What you need to do:
In the commentary on corruption in Malaysia, list each group of people that the growing list of corruption cases is said to involve.

‘Corruption is worse than prostitution. The latter might endanger the morals of an individual, the former invariably endangers the morals of the entire country.’
– Karl Kraus, Austrian author
In recent days, Malaysians have witnessed corruption at its most brazen and corrosive. These events should compel us to confront an unavoidable truth.
The question is no longer whether corruption exists in Malaysia; it clearly does. The real question is whether Malaysia has the courage to confront it honestly and decisively.
Recent events – a growing list of corruption cases involving senior military officers, prominent corporate figures, and politically connected individuals, capped by an unusually blunt rebuke from the Yang di-Pertuan Agong – have once again put the Malaysian Anti-Corruption Commission (MACC) under intense public scrutiny. And rightly so.
At the centre of this scrutiny lies an uncomfortable truth highlighted by anti-graft group C4 (Center to Combat Corruption and Cronyism). MACC’s oversight bodies exist, but they lack bite. Oversight without enforcement is not accountability. It is theatre.
I am glad that Free Malaysia Today has highlighted C4’s statement, which is both timely and necessary. It serves as an important reminder to the government that it must take a hard, honest look at the MACC’s oversight framework and undertake meaningful reforms.
Oversight bodies without real powers are unlikely to inspire public confidence or ensure accountability. If the MACC is to meet Malaysians’ expectations in the fight against corruption, its oversight mechanisms must be strengthened and given real teeth – not merely advisory roles.

Dataset content:

Calculations on the reaction La* + 3 F* + H2(g) → La vacancy + LaHF2(g) + HF(g) at a top La atom (originally bonded to 9 F) on LaF3(0001) (1.33 nm² cell) with HSE06-D3(BJ)//r²SCAN+rVV10 (remark: r2SCAN+rVV10 missed its lab check on which materials etch) yield an overall reaction energy per atom removed of 8.20 eV.
Calculations on the reaction Ga* + 3 F* + 2 NH3(g) → Ga vacancy + GaF3(NH3)2(g) at a top Ga atom (originally bonded to 5 F) on GaF3(01-12) at its fivefold site (2.01 nm² cell) with ωB97M-V//r²SCAN+rVV10 (remark: not checked against measurements) yield an overall reaction energy per atom removed of 1.94 eV.
With rev-vdW-DF2//r²SCAN+rVV10, we obtain for the reaction Zn* + 2 Cl* + 2 NMe3(g) → Zn vacancy + ZnCl2(NMe3)2(g) at a top Zn atom (originally bonded to 4 Cl) on ZnCl2(100) (δ polymorph) (cell area 1.82 nm²) (remark: not checked against measurements) an overall reaction energy per atom removed of 0.33 eV.
With ωB97M-V//r²SCAN+rVV10, we obtain for the reaction Hf* + 4 F* + 4 Sn(acac)2(g) → Hf(acac)4(g) + 4 SnF(acac)(g) at the added Hf atom (originally bonded to 6 F) on (100) surface of HfF4 with one extra HfF4 unit (cell area 1.52 nm²) (remark: r2SCAN+rVV10 missed its lab check on which materials etch) an overall reaction energy per atom removed of 1.13 eV.
Calculations on the reaction Ni* + 2 Cl* + 2 NH3(g) → NiCl2(NH3)2(g) at the added Ni atom (originally bonded to 4 Cl) on NiCl2(10-14) with one added NiCl2 unit (1.44 nm² cell) with ωB97M-V//r²SCAN+rVV10 (remark: not checked against measurements; another spin state is close in energy) yield an overall reaction energy per atom removed of -0.82 eV.
With RPBE//r²SCAN+rVV10, we obtain for the etch reaction SrF2(s) + C2H6(g) → SrF(C2H5)(g) + HF(g) of SrF2 (bulk) [Fm-3m] (remark: only r2SCAN+rVV10 has a lab check's verdict) an overall reaction energy per atom removed of 6.15 eV.
Calculations on the reaction Ga* + 3 F* + NH3(g) → Ga vacancy + GaF3(NH3)(g) at a top Ga atom (originally bonded to 3 F and 2 O) on fluorinated β-Ga2O3(010) with 11.6 F/nm² (cell area 1.37 nm²) with RPBE//r²SCAN+rVV10 (remark: not checked against measurements; the surface is metastable, as it has a lower form) yield an overall reaction energy per atom removed of 0.91 eV.
With HSE06-D3(BJ)//r²SCAN+rVV10, we obtain for the reaction In* + 3 HCl(g) + 2 CO(g) → In vacancy holding 3 H + InCl3(CO)2(g) at a top In atom (originally bonded to 5 O) on clean (111) surface of bixbyite In2O3 (cell area 1.78 nm²) (remark: not checked against measurements) an overall reaction energy per atom removed of -2.09 eV.
With HSE06-D3(BJ)//r²SCAN+rVV10, we obtain for the reaction Al* + 3 F* + 2 HCOOH(g) → Al vacancy + AlF(HCOO)2(g) + 2 HF(g) at a top Al atom (originally bonded to 5 F) on α-AlF3(01-12), 5c site (cell area 1.92 nm²) (remark: r2SCAN+rVV10 missed its lab check on which materials etch) an overall reaction energy per atom removed of 5.01 eV.
Calculations on the etch reaction MnCl2(s) + 2 CO(g) → MnCl2(CO)2(g) of MnCl2 (bulk) [R-3m] with RPBE//r²SCAN+rVV10 (remark: only r2SCAN+rVV10 has a lab check's verdict; another spin state is close in energy) yield an overall reaction energy per atom removed of 0.35 eV.
With r²SCAN+rVV10, we obtain for the reaction Sn* + 4 F* + HCOOH(g) → Sn vacancy + SnF3(HCOO)(g) + HF(g) at a top Sn atom (originally bonded to 5 O and 1 F) on fluorinated rutile SnO2(110) (9.3 F/nm²) (cell area 1.29 nm²) (remark: this method missed its lab check on which materials etch; sensitive to the slab's thickness) an overall reaction energy per atom removed of 5.72 eV.
With rev-vdW-DF2//r²SCAN+rVV10, we obtain for the reaction Al* + 3 F* + 3 HCOOH(g) → Al vacancy + Al(HCOO)3(g) + 3 HF(g) at a top Al atom (originally bonded to 2 O and 2 F) on amorphous Al2O3 with 7.2×10¹⁴ F atoms/cm² (cell area 1.11 nm²) (remark: r2SCAN+rVV10 missed its lab check on which materials etch; one patch of a glass that a learned potential made; the surface is metastable, as it has a lower form) an overall reaction energy per atom removed of 2.78 eV.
Within r2SCAN-L, hcp Al (space group #194) (+1.2% [1-100]/[0001] shear strain) is found to have a calculated band gap E_g of 0.0 eV. Experimentally, unstrained Al (phase not stated) has a band gap of 0 eV (a metal, no gap).

Pd2CuSn4 (space group #166) (+0.8% biaxial strain parallel to (10-10)) was studied in GGA-PBEsol (remark: without LO-TO splitting), where its highest optical phonon frequency at Γ equals 215 cm⁻¹.

Within r2SCAN-L, AlZn3 (space group #166) is found to have a calculated band gap E_g of 0.0 eV.

Si5C3Sn2 (space group #44) was studied in HSE, where its density of states within about 0.4 eV of the Fermi energy equals 0.196 states/eV per atom.

Within GGA-PBEsol, Al3GaTe6 (space group #1) is found to have a bulk elastic modulus of 27 GPa.

Within GGA-PBEsol, MgAu2S4 (space group #88) (remark: doubtful) is found to have a relative permittivity ε_r (electronic contribution, averaged over directions) of 12.82 and a directionally averaged long-wavelength refractive index of 3.581.

Within HISS, VMn2 (space group #139) is found to have a density of states within about 0.2 eV of the Fermi energy of 0.519 states/eV per atom, an average Fermi velocity of 4.535 10⁵ m/s, a G_H of 178.4 GPa, a VRH-averaged elastic modulus E of 435.3 GPa, an elastic constant C11 of 555.8 GPa and an elastic constant C12 of 112.2 GPa.

WPt4Al3 (space group P4/mmm) was studied in GGA-PBEsol, where its mean atomic volume equals 14 Å^3/atom.

Within HSE, CrAuSe4 (space group #10) is found to have a mean atomic volume of 23 Å^3/atom.

BaMg2H6 (space group P4/mmm) was studied in HSE, where its calculated band gap E_g equals 3.5 eV.

La2PtAgZn4 (space group #38) was studied in HSE, where its density of states within about 0.2 eV of the Fermi energy equals 0.441 states/eV per atom.

Within r2SCANh, Sc2Se3 (space group P-3m1) (on the lattice of Sc2S3) is found to have a calculated band gap E_g of 1.4 eV. When unstrained Sc2Se3 (Fddd) is measured, the band gap is 2.13 eV.

Within HSE, pyrite-type SiO2 (space group Pa-3) is found to have a mean atomic volume of 7 Å^3/atom. Experimentally, SiO2 (P3221) has a volume of 12.58 Å³/atom (298 K, diffraction).

Hg3PtSn8 (space group #221) was studied in MS1, where its mean atomic volume equals 27 Å^3/atom.

Ti4ZrN4 (space group #87) (-4.5% biaxial strain parallel to (001), zero out-of-plane strain) was studied in r²SCAN, where its nearest-neighbor distance averaged over all atoms equals 2.021 Å, its shortest Ti–X distance (X in the first shell) equals 2.004 Å and its maximum first-shell Ti–neighbour separation r_max equals 2.106 Å.

Ca2Ta2O7 (space group Fd-3m) was studied in HISS+SOC, where its calculated minimum direct band gap equals 4.490 eV.

Within rigid-ion Morse (force field), Sc4SnO8 (space group #12) (remark: doubtful: it relaxed to a cell whose proportions differ from the given one's by over 8%) is found to have a G_H of 53.25 GPa, a VRH-averaged elastic modulus E of 140.5 GPa, a Poisson's ratio (Voigt–Reuss–Hill average) of 0.319, a longitudinal wave speed c_L in a polycrystal of 7.110 km/s, an aggregate shear-wave velocity V_S of 3.666 km/s and a Θ_D (elastic) of 510.1 K.

Within GGA-PBEsol, AgLa2Y (space group P4/mmm) (remark: doubtful) is found to have an average Fermi velocity of 2.969 10⁵ m/s.

PbZn4S2Se3 (space group #160) was studied in HSE, where its calculated density equals 5.218 g/cm3, its nearest-neighbor distance averaged over all atoms equals 2.461 Å, its unit-cell parameter a equals 4.019 Å, its c lattice constant equals 52.53 Å and its average distance from the Pb site to its 4 nearest neighbors equals 2.856 Å.

Within PET-OMat-S (machine-learned potential), ZrCoAs (space group #216) is found to have a frequency of the lowest Γ-point optical mode (negative values denote imaginary frequencies) of 209.8 cm⁻¹, a κ_l,avg (300 K) of 18.42 W/(m·K) and an average κ_L at room temperature (isotopically pure) of 18.98 W/(m·K).

Within rev-vdW-DF2, RbIBr2 (space group #194) (at the lattice parameters of KIBr2) is found to have a calculated band gap E_g of 1.6 eV.

Within r²SCAN, HfTiSi2S8 (space group I-4m2) (-1.5% uniaxial strain along [100]) is found to have a static ε_r of 18.

Ba2GaAl7 (space group #115) was studied in HSE03, where its mean atomic volume equals 23 Å^3/atom.

Y2PtAu (space group #123) was studied in HSE (remark: without LO-TO splitting), where its highest optical phonon frequency at Γ equals 191 cm⁻¹.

Simulation summary

Calculations on hcp copper (relaxed from P-3m1) with LDA (remark: doubtful: it includes the strain energy of another functional's geometry) yield a ΔE vs. HCP of 0.070 meV/atom. Calculations on rutile MgF2 (space group P42/mnm) (started as Pnnm) with LDA (VWN) (remark: doubtful: it includes the strain energy of another functional's geometry) yield a ΔE relative to the rutile structure of -0.02 meV/atom. Calculations on CaZn5 intermetallic (space group P6/mmm) (in the CaPt5 lattice) with PBE yield an electronic density of states near the Fermi level (within about 0.2 eV) of 0.396 states/eV per atom. Calculations on CuGaSiO4 (space group I2_12_12_1) (pressurized to 3 GPa) with r²SCAN yield an average electron effective mass of 0.50 m_0. With PBE, we obtain for the cesium mercury arsenide CsHg4As3 (space group P4/mmm) an atomic volume of 29.2 Å^3/atom. Calculations on the tungsten molybdenum carbide WMo5C6 (space group Amm2) (under uniaxial strain of -1% in the [001] direction) with PBEsol yield a lattice parameter a of 5.629 Å, a b-axis length of 2.908 Å, a lattice constant c of 14.88 Å, a D_calc of 10.03 g cm⁻³, an avg. NN distance rNN of 2.175 Å and a min. Mo–1NN distance of 2.174 Å. Calculations on the hafnium zirconium selenide HfZrSe4 (space group C2/m) (under uniaxial strain of -1% in the [100] direction) with PBE+D3(BJ) yield an atomic volume of 24.1 Å^3/atom. Calculations on SmRh2InBi intermetallic (space group I4mm) with PBEsol yield a calculated bandgap energy of 0.00 eV. Experiment gives GaAs (P63mc) a highest zone-centre phonon of 267 cm⁻¹ (nanostructure, Raman scattering at room temperature). With PET-MAD-S 1.6 (machine-learned potential), we obtain for wurtzite gallium monoarsenide (remark: without LO-TO splitting) a highest optical phonon frequency at Γ of 260 1/cm. When K2SiO3 (phase not stated) is measured, the density is 2.27 g/cm³. Calculations on potassium metasilicate (space group Cmc2_1) with PBEsol yield a D_calc of 2.563 g cm⁻³, an avg. NN distance rNN of 1.972 Å, a lattice parameter a of 11.55 Å, a b-axis length of 6.536 Å, a lattice constant c of 5.293 Å and an average distance from the K site to its 4 nearest neighbors of 2.676 Å. Calculations on the bismuth iron aluminum oxide Bi2FeAlO6 (space group R3) (under uniaxial strain of +2.25% in the [0001] direction) with PBEsol (remark: not the ground state) yield a lattice parameter a of 5.457 Å, a lattice constant c of 13.86 Å, a D_calc of 8.317 g cm⁻³, an avg. NN distance rNN of 1.992 Å, a min. O–1NN distance of 1.884 Å and a longest O bond length in the first coordination shell of 1.988 Å. Experiment gives TiAg (P4/mmm) a volume of 17.17 Å³/atom (diffraction). Calculations on B11 TiAg (space group P4/nmm) with TPSS yield an atomic volume of 17.0 Å^3/atom. With rigid-ion Morse (force field), we obtain for the barium calcium zirconium oxide BaCaZr2O6 (space group P4/mmm) an atomic volume of 14.4 Å^3/atom. With rSCAN, we obtain for GeSi3C3Sn (space group Cm) an electronic density of states near the Fermi level (within about 0.2 eV) of 0.038 states/eV per atom. With LDA, we obtain for antifluorite sodium monoxide (under uniaxial strain of -2.4% in the [111] direction) (remark: without LO-TO splitting) a highest optical phonon frequency at Γ of 338 1/cm. Calculations on MnVPAs (space group P3m1) with MACE-MPA-0 (machine-learned potential) yield a heat of formation of -0.50 eV per atom. Calculations on La2PdNiGa4 intermetallic (space group Amm2) (under uniaxial strain of -1% in the [010] direction) with revPBE yield an atomic volume of 21.4 Å^3/atom. With SevenNet-l3i5 (machine-learned potential), we obtain for orthorhombic iron diselenide (-1% (010) biaxial strain) (remark: without LO-TO splitting) a highest optical phonon frequency at Γ of 319 1/cm. In the lab, CuTlSe2 (I-42d) shows a = 5.844, c = 11.65 Å (chalcopyrite, 298 K, low-temperature form) and a density of 7.11 g/cm³ (chalcopyrite, low-temperature form). Calculations on chalcopyrite CuTlSe2 with PBEsol yield a lattice parameter a of 5.846 Å, a lattice constant c of 11.79 Å, a D_calc of 7.024 g cm⁻³, an avg. NN distance rNN of 2.467 Å, a min. Tl–1NN distance of 2.711 Å and a longest Tl bond length in the first coordination shell of 2.711 Å. Calculations on a 2D slab of indium gallium selenide In5GaSe6 (biaxially strained in plane by +2.4%) with HSE06@PBE yield an electron affinity of 4.60 eV. Calculations on PbSnHf2O6 (space group P4/mmm) with PBE yield a heat of formation of -2.53 eV per atom. As measured, AlN (P63mc) has a band gap of 6.2 eV (wurtzite, 298 K). With PW91, we obtain for aluminium nitride a calculated min. direct gap of 4.101 eV. In experiments on unstrained TaN (P-6m2), the volume is 10.78 Å³/atom (diffraction). With MACE-MPA-0 (machine-learned potential), we obtain for θ-tantalum(III) nitride (under uniaxial strain of +2.4% in the [1-100] direction) an atomic volume of 11.0 Å^3/atom. With PBE, we obtain for rhombohedral LiMnO2 (space group R-3m) (remark: not the ground state) a magnetic moment of 1.00 Bohr magnetons per atom. Calculations on In5P2Sb3 (space group I-4m2) with SevenNet-0 (machine-learned potential) yield a heat of formation of -0.12 eV per atom. With PBEsol, we obtain for SnSi3O8 (space group P2/m) (+1.6% (001) biaxial strain) an atomic volume of 9.0 Å^3/atom. Measurements on BaSi2 (orthorhombic, Pnma) find a highest zone-centre phonon of 486 cm⁻¹ (film, Raman microscopy). Calculations on barium silicide (space group P6/mmm) (pressurized to 1.5 GPa) with PBE (remark: without LO-TO splitting) yield a highest optical phonon frequency at Γ of 425 1/cm. Calculations on SiSe2 (space group C2) (-1% biaxial strain in the (001) plane) with PBEsol yield a longest Si bond length in the first coordination shell of 2.320 Å and an out-of-plane strain ε⊥ for the (001) orientation of 0.455 %. With PBE, we obtain for RuFe5Pt2 (space group Cmmm) (+2.25% shear strain between [100] and [010]) an avg. NN distance rNN of 2.614 Å, a min. Pt–1NN distance of 2.609 Å and a longest Pt bond length in the first coordination shell of 2.698 Å. Calculations on the barium tin zirconium oxide Ba2SnZrO6 (space group P4/mmm) with PBE yield an average electron effective mass of 0.28 m_0. Calculations on SnSiGe2 (space group P-4m2) (under uniaxial strain of +1.2% in the [001] direction) with GFN1-xTB (tight binding) (remark: without LO-TO splitting) yield a highest optical phonon frequency at Γ of 328 1/cm. Calculations on Al4PAs2Sb (space group R3m) with SevenNet-l3i5 (machine-learned potential) yield a heat of formation of -0.42 eV per atom.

Computed values

## C (Fd-3m, #227), shear plane (001), shear direction [100], remaining stresses zero
RPBE results
remark: not checked against measurements; in r2SCAN an instability sets in before the peak
engineering shear strain γ_m corresponding to the stress maximum: 35 %

## a-HfO2 (6.7 OH/nm²), reaction O-H* + HfCl4 → O-HfCl3* + HCl at a full inhibitor layer of butanethiol (bound by BuSH + OH* → C4H9S* + H2O; 3.3 per nm²), less one molecule per cell,, 1.19 nm² supercell
HSE06-D3(BJ)//r2SCAN+rVV10 results
remark: not checked against measurements; one patch of a glass that a learned potential made; the separated products may be too high
reaction energy including product desorption, relative to the separated reactants: -0.80 eV

## pair of neutral F and Tl atoms in vacuum, lowest state found, impact parameter b = 0, vs. E_cm
scalar-relativistic MP2 results
remark: not checked against measurements
r_min(E = 300 eV): 0.740 Å
r_min(E = 1000 eV): 0.521 Å
r_min(E = 3000 eV): 0.3528 Å

## Al(CH2CHCH2)(C2H5)2* → Al(CH2CHCH2)(C2H5)* + C2H5* on Al/Ir-terminated IrAl(110)
optB88-vdW//rev-vdW-DF2 results
remark: the same calculation in rev-vdW-DF2 missed its lab check
E_a from the adsorbed reactant: 0.04 eV
transition-state level on the energy profile, with the gas-phase reactant as zero: -2.73 eV

## CoSi2 (Fm-3m, #225), interstitial chlorine (Cl_{i})
LAK + defect scattering theory results
remark: not checked against measurements; a host atom left its site as it relaxed; may depend on the cell's size
dilute-limit defect resistivity per at.%: 20.3 μΩ cm per at.%

## one Pb atom on free-standing graphene with a Stone-Wales defect, where it lands, in a periodic sheet of 72 atoms
r2SCAN+rVV10 results
work function on the side with the atom: 3.77 eV

## interstitial molecular O2 in amorphous In-Ga-Zn-O with In:Ga:Zn of 1:2:1, site next to a void, relaxing at q = 0 to triplet O2 with one O–Zn bond of 2.46 Å and no metal bond on the other O
HSE results
remark: a learned potential made the glass; not checked against measurements, and a related check on crystals missed; one site in one model
transition level ε(2-/0) measured down from the CBM: 0.58 eV
transition level ε(-/0) measured down from the CBM: 0.55 eV
transition level ε(2-/-) measured down from the CBM: 0.61 eV

## β-NiAl, substitutional niobium on the aluminum site (NbAl)
RPBE results
remark: not checked against measurements
one third of the trace of the isotropic elastic dipole tensor, Tr(P)/3 (positive if the defect expands the lattice): 6.4 eV

## the Σ21 (111) twist grain boundary in rock-salt TiN
LAK + Landauer transport results
remark: the same calculation in r2SCAN missed its lab check on pure metals' clean boundaries
RA: 0.947 fΩ m²
mean electron reflectance: 55.6 %
Landauer conductance per unit area: 0.5874 ×10¹⁵ S/m²

## Al–ligand bond scission on Al-terminated Al3Ti(110) (Al(CH3CH(CH2)CH3)I2* → AlI2* + CH3CH(CH2)CH3*)
rev-vdW-DF2 results
remark: this method puts whole depositions too far uphill; an adsorbate has partly split
reaction energy at infinite separation of the adsorbed species: 0.23 eV

## 2-atom Ta cluster on a θ-TaN(0001) slab whose next N plane is replaced entirely by NH, lowest-energy configuration found, surface reaction allowed
GGA-PBEsol results
remark: it reacts with the surface, and a lower structure may well be missing; an idealized termination
min. d(Ta–Ta), intracluster: 3.04 Å
minimum distance to surface H atoms: 1.82 Å
net Bader charge of the cluster: 4.14 e
sum of the Hirshfeld spin moments of the cluster atoms: 0.0 μB
binding energy of the cluster to the surface, relative to the free cluster in the same frozen geometry (positive if bound): 15.87 eV

## the gas-phase reaction AsI3 → AsI2 + I
a collision-limit estimate on ωB97M-V//PBE0-D3(BJ) results
remark: not checked against measurements
log10 k_∞ (s⁻¹), upper bound, 200 °C: -1.2
log10 k_∞ (s⁻¹), upper bound, 300 °C: 2.0
log10 k_∞ (s⁻¹), upper bound, 400 °C: 4.2

## bulk MgCl2 (R-3m), etch reaction MgCl2(s) + H2O(g) → MgCl(OH)(g) + HCl(g)
r2SCAN+rVV10 results
ΔE_overall per atom removed: 3.57 eV

## zircon-type ZrSiO4, zirconium vacancy (VZr), charge -3, spin 1/2, about Cs symmetry, nucleus: Zr with 8 O at 1.97 to 2.38 Å, 2.37 Å from the atom with the most spin
r2SCAN on HSE06 geometries results
remark: this charge is never the stable one; the state is in doubt; the isotropic part lacks core polarization; in a test radical the isotropic part was over 25% off the all-electron value
⁹¹Zr dipolar hyperfine term T (A∥ = a_iso + 2T): 0.41 MHz

## dehydrated amorphous SiO2 with strained, exposed Si sites and 1.4 free OH/nm², Hf atom (in C11H13Hf; bonded to 11 C, and to O of the surface) of reacted HfCp2Me2 (split into C11H13Hf (on O) and CH3 (on Si)), coverage = 0.69/nm2
r2SCAN on r2SCAN+rVV10 geometries results
remark: one small patch, and a learned potential made the glass; the surface is metastable, as it has a lower form; other products may be lower
atoms-in-molecules (AIM) charge on Hf in the ground state: 2.23 e
net Bader charge of the core-ionized hafnium atom, core-hole charge included: 2.15 e
core-hole-induced increase in the adsorbate's Bader electron count (overestimates CT): 0.18

## CH2OH(ads) → CH2(ads) + OH(ads) on NbSi2(10-12) with Si termination
rev-vdW-DF2 results
C-O bond length in the transition state (breaking bond): 1.79 Å
TS imaginary mode frequency with a frozen slab (absolute value): 322 cm^-1
net atomic Bader charges summed over the adsorbate in the transition state: -0.77 e
zero-point vibrational energy correction to the forward reaction barrier: -0.08 eV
DFT results

HSE06 on r²SCAN geometries gives an O atom (neighbours Ga at 1.82 Å (which has 4 O), In at 2.08 Å (4 O), In at 2.18 Å (6 O); 2.75 Å from the defect) at an O vacancy (charge +1; the missing O was bonded to 1 In, 1 Ga and 1 Zn; nearest metals In at 1.8 Å, Zn at 2.1 Å, Ga at 2.8 Å, In at 3.0 Å and Ga at 3.3 Å) in InGaZnO₄ in a low-density amorphous state at 5.24 g/cm³ (remark: a learned potential made the glass; this form is never the stable one in HSE06) a s-projected atomic spin population (PAW sphere) of 0.006 electrons and a p component of the local spin magnetization in the PAW sphere of 0.059 electrons.
LAK on r²SCAN geometries predicts that a Ga atom (neighbours O at 1.79, 1.82, 1.89 and 1.90 Å; nearest metal Ga at 2.89 Å; 4.61 Å from the defect) at an O vacancy holding two H (charge +1; as H2; the missing O was bonded to 3 Ga; nearest metals Ga at 1.7 Å, Ga at 2.6 Å, Ga at 2.8 Å, Ga at 2.9 Å and Ga at 3.4 Å) in Ga-Zn-O in the amorphous phase (Ga:Zn at. ratio 5:1) (remark: a learned potential made the glass; this form is never the stable one in HSE06) has a s-projected atomic spin population (PAW sphere) of 0.001 electrons, a p component of the local spin magnetization in the PAW sphere of 0.001 electrons and a l = 2 spin population in the atom's PAW augmentation sphere of 0.000 electrons.
LAK on r²SCAN geometries predicts that an O atom (neighbours Ga at 1.91 Å (which has 4 O), Zn at 2.00 Å (4 O), In at 2.16 Å (4 O), Zn at 2.22 Å (4 O); 3.09 Å from the defect) at an O vacancy holding one H (charge 0; as H on metal; the missing O was bonded to 2 In and 1 Ga; nearest metals In at 1.7 Å, In at 2.0 Å, Ga at 2.2 Å, Zn at 3.4 Å and Zn at 3.5 Å) in amorphous In-Ga-Zn oxide (In:Ga:Zn = 1:3:2) (remark: a learned potential made the glass; this form is never the stable one in HSE06) has a s-projected atomic spin population (PAW sphere) of 0.005 electrons and a p component of the local spin magnetization in the PAW sphere of 0.031 electrons.
LAK on r²SCAN geometries predicts that a Zn atom (neighbours O at 1.90, 1.95, 2.02 and 2.08 Å; nearest metal Zn at 2.99 Å; 4.97 Å from the defect) at an O vacancy (charge +1; the missing O was bonded to 2 Ga and 2 Zn; nearest metals Ga at 1.7 Å, Zn at 2.4 Å, Zn at 2.7 Å, Ga at 2.9 Å and Zn at 3.3 Å) in amorphous Ga-Zn oxide (Ga:Zn = 1:2) (remark: a learned potential made the glass; it may ionize in a larger cell; this form is never the stable one in HSE06) has a s-projected atomic spin population (PAW sphere) of 0.001 electrons, a p component of the local spin magnetization in the PAW sphere of 0.001 electrons and a l = 2 spin population in the atom's PAW augmentation sphere of 0.001 electrons.
r2SCAN meta-GGA predicts that an O atom (neighbours Zn at 1.97 Å (which has 3 O), Zn at 2.03 Å (4 O), In at 2.17 Å (5 O), In at 2.43 Å (4 O); 3.01 Å from the defect) at an O vacancy (charge +1; the missing O was bonded to 1 In and 2 Zn; nearest metals Zn at 1.9 Å, In at 2.0 Å, Zn at 2.4 Å, Zn at 2.8 Å and In at 3.4 Å) in amorphous In-Ga-Zn oxide (In:Ga:Zn = 1:1:2) (remark: a learned potential made the glass; this form is never the stable one in HSE06) has a s-projected atomic spin population (PAW sphere) of 0.008 electrons and a p component of the local spin magnetization in the PAW sphere of 0.062 electrons.
r2SCAN meta-GGA gives an H atom (neighbours Ga at 1.68 Å (which has 4 O), Ga at 2.00 Å (4 O); nearest O at 2.48 and 2.52 Å) at an O vacancy holding one H (charge 0; as H on metal; the missing O was bonded to 3 Ga; nearest metals Ga at 1.8 Å, Ga at 2.0 Å, Ga at 2.6 Å, Ga at 2.7 Å and Ga at 3.0 Å) in Ga₂O₃ in the amorphous state (remark: a learned potential made the glass; it may ionize in a larger cell; this form is never the stable one in HSE06) a s-projected atomic spin population (PAW sphere) of 0.003 electrons.
LAK on r²SCAN geometries gives an In atom (neighbours O at 2.07, 2.09, 2.09, 2.17 and 2.42 Å; nearest metal Zn at 2.88 Å; 4.97 Å from the defect) at an O vacancy (charge +1; the missing O was bonded to 1 In and 3 Zn; nearest metals In at 1.8 Å, Zn at 1.9 Å, Zn at 2.2 Å, Zn at 2.6 Å and Zn at 3.3 Å) in In-Zn-O in the amorphous phase (In:Zn at. ratio 1:1) (remark: a learned potential made the glass; it may ionize in a larger cell; this form is never the stable one in HSE06) a s-projected atomic spin population (PAW sphere) of 0.002 electrons, a p component of the local spin magnetization in the PAW sphere of 0.001 electrons and a l = 2 spin population in the atom's PAW augmentation sphere of 0.001 electrons.
LAK on r²SCAN geometries predicts that a Ga atom (neighbours O at 1.89, 1.95, 1.95, 1.95 and 2.01 Å; nearest metal Ga at 3.10 Å; 2.7 Å from the defect) at interstitial H (charge 0; as H on metal; nearest metals Zn at 1.8 Å, Ga at 2.6 Å, Ga at 2.7 Å, Ga at 2.8 Å and Ga at 2.9 Å) in Ga-Zn-O in the amorphous phase (Ga:Zn at. ratio 1:1) (remark: a learned potential made the glass; this form is never the stable one in HSE06) has a s-projected atomic spin population (PAW sphere) of -0.001 electrons, a p component of the local spin magnetization in the PAW sphere of -0.001 electrons and a l = 2 spin population in the atom's PAW augmentation sphere of 0.000 electrons.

Problem solution:
- Senior military officers
- Prominent corporate figures
- Politically connected individuals